Last Friday night Louise Mensch – New York’s Sun on Sunday columnist, inveterate Twitterer, blogger, and occasional guest on Have I Got News For You, had an embarrassing incident involving a sewer, a screenshot, and a search mistake, detailed in part 1.
Mensch then took less than 24 hours to write a long blog of recycled smears and rage about Jeremy Corbyn on the Saturday night after her Twitter fail: part 2 is here.
The third part of this debunk deals with Mensch’s assertion that if out of the thousands of people Corbyn has met in the course of his work as an MP, even two are anti-Semitic, Corbyn must himself be tainted by association with those two and needs to explain himself.
In effect, when you think about the numbers involved, this kind of smear answers itself. As Owen Jones notes in the Guardian today:
The Labour leadership frontrunner, Jeremy Corbyn, has been a long-term supporter of the Palestinian justice movement. He could not possibly have known the personal backgrounds of every individual who has joined him at the many rallies he has attended over the years. Some of these people were antisemitic. And while the vast majority of people involved in the movement are – like myself – driven by a passionate support for self-determination, there is a minority that indulges antisemitic tropes. These ideas have to be defeated.
The two people Corbyn is accused of being connected with: Dyab Abou Jahjah and Stephen Sizer.
Stephen Sizer is the vicar of Christ Church, Virginia Water, in Surrey. He has a blog, but it’s currently by invitation-only: I’ve never read it.

◇ ◇ ◇ ◇ ◇

# Exercise details
According to the extract on Louise Mensch's claims about Jeremy Corbyn, of which church is Stephen Sizer the vicar?

◇ ◇ ◇ ◇ ◇

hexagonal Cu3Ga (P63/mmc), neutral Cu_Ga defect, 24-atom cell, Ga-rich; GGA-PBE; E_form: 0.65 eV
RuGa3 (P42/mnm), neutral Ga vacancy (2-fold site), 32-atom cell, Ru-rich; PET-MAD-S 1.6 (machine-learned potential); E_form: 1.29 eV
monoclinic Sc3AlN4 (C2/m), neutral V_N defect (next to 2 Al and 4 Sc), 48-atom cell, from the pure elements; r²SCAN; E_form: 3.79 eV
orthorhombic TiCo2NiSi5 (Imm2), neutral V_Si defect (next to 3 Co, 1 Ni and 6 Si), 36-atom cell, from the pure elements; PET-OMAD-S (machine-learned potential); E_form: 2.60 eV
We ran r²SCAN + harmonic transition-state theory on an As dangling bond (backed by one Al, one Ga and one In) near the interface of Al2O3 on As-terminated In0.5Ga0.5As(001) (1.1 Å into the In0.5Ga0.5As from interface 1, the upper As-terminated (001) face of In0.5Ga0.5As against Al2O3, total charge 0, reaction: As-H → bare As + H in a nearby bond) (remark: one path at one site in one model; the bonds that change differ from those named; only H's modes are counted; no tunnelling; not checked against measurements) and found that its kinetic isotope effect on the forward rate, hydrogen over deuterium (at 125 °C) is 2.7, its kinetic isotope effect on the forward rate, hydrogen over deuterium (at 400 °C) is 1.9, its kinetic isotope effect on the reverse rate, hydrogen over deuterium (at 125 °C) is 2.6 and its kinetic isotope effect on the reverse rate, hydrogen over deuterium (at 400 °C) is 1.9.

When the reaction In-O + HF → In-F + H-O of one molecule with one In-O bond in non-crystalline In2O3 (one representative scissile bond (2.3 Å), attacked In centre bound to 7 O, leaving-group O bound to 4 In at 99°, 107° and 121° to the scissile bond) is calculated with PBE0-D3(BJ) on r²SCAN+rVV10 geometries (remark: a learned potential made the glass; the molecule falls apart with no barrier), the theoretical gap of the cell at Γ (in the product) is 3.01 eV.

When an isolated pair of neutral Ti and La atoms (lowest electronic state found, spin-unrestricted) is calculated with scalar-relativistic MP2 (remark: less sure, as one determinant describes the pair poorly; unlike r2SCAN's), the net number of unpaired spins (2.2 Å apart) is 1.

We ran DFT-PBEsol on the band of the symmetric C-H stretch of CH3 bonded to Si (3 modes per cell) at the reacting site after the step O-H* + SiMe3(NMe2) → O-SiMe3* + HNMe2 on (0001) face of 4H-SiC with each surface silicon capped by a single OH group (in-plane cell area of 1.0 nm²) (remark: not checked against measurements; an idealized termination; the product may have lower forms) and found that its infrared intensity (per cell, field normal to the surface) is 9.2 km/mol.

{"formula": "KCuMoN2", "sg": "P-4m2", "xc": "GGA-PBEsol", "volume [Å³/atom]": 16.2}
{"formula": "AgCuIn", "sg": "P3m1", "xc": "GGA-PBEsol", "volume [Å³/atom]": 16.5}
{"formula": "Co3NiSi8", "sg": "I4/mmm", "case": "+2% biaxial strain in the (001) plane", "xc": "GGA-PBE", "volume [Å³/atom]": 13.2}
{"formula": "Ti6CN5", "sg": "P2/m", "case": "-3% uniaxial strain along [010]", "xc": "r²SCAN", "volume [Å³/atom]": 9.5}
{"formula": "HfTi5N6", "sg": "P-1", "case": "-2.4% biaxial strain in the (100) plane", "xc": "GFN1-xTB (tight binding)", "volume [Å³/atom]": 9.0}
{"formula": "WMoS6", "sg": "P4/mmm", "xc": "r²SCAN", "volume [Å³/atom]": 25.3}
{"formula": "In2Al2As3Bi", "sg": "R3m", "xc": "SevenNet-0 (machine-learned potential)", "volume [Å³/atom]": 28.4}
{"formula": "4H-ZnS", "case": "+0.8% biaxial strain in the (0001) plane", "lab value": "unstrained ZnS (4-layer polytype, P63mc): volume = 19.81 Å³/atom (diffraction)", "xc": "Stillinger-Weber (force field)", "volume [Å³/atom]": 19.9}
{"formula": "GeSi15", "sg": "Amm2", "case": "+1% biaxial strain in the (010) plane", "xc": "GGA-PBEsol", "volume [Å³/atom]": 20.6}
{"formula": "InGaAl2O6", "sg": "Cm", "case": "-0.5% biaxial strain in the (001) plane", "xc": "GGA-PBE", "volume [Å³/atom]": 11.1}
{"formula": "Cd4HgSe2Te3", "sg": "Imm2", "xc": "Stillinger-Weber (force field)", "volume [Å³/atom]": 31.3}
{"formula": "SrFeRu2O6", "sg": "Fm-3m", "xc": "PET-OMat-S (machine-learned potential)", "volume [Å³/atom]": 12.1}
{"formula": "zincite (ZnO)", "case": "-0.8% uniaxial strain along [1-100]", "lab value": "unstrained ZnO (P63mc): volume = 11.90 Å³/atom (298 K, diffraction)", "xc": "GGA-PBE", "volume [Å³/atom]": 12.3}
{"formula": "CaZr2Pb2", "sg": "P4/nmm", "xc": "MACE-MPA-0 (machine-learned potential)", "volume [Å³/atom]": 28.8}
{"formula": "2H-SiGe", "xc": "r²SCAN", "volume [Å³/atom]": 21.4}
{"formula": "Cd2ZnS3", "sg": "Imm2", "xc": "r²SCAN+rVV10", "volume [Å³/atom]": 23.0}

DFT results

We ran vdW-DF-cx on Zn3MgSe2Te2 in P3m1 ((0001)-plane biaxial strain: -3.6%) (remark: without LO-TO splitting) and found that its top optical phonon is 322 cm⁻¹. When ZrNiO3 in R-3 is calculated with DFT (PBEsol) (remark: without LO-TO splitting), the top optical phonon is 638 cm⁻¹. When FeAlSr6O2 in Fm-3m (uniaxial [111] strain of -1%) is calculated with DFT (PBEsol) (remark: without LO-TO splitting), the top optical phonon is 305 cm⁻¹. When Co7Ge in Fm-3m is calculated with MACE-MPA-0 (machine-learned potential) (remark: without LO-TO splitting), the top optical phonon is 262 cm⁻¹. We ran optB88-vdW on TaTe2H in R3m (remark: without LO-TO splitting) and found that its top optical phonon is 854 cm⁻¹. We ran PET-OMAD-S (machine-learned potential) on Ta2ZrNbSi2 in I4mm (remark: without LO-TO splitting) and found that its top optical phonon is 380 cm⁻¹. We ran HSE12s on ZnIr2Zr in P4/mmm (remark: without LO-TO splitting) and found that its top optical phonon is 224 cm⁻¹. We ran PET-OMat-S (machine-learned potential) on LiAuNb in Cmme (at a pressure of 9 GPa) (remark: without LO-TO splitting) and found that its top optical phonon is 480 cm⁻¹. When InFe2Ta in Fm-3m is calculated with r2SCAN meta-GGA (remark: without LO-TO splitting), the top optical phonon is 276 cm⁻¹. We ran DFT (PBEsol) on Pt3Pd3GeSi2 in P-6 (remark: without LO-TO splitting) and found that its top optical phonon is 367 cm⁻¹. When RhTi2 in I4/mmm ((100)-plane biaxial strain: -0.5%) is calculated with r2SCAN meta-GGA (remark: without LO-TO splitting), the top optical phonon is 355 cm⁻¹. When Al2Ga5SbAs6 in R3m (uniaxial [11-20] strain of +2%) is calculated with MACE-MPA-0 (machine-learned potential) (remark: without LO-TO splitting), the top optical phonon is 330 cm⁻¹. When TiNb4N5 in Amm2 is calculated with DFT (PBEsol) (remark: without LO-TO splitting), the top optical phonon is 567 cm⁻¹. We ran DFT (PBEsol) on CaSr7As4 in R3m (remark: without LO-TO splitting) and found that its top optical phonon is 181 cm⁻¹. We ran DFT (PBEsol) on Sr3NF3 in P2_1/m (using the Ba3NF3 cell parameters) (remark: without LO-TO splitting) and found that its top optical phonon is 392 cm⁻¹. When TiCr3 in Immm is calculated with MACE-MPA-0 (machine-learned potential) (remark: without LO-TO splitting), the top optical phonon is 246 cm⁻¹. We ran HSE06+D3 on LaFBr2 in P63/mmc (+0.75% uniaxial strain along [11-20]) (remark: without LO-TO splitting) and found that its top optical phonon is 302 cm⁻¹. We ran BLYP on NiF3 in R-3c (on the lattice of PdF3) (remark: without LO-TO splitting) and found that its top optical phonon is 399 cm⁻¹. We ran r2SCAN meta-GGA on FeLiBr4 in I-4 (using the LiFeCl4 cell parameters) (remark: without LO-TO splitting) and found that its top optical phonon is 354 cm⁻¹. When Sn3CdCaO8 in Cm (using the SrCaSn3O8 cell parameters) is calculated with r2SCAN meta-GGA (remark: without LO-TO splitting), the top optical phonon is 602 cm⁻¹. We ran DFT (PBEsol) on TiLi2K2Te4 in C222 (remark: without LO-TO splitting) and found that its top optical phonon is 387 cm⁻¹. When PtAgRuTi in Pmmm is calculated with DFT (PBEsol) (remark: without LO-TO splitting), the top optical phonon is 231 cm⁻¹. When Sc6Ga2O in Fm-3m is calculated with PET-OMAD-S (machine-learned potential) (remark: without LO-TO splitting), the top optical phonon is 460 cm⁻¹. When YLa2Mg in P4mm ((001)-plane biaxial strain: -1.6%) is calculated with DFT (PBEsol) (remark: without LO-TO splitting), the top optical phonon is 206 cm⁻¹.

◇ ◇ ◇ ◇ ◇

# Exercise output
Christ Church, Virginia Water, in Surrey.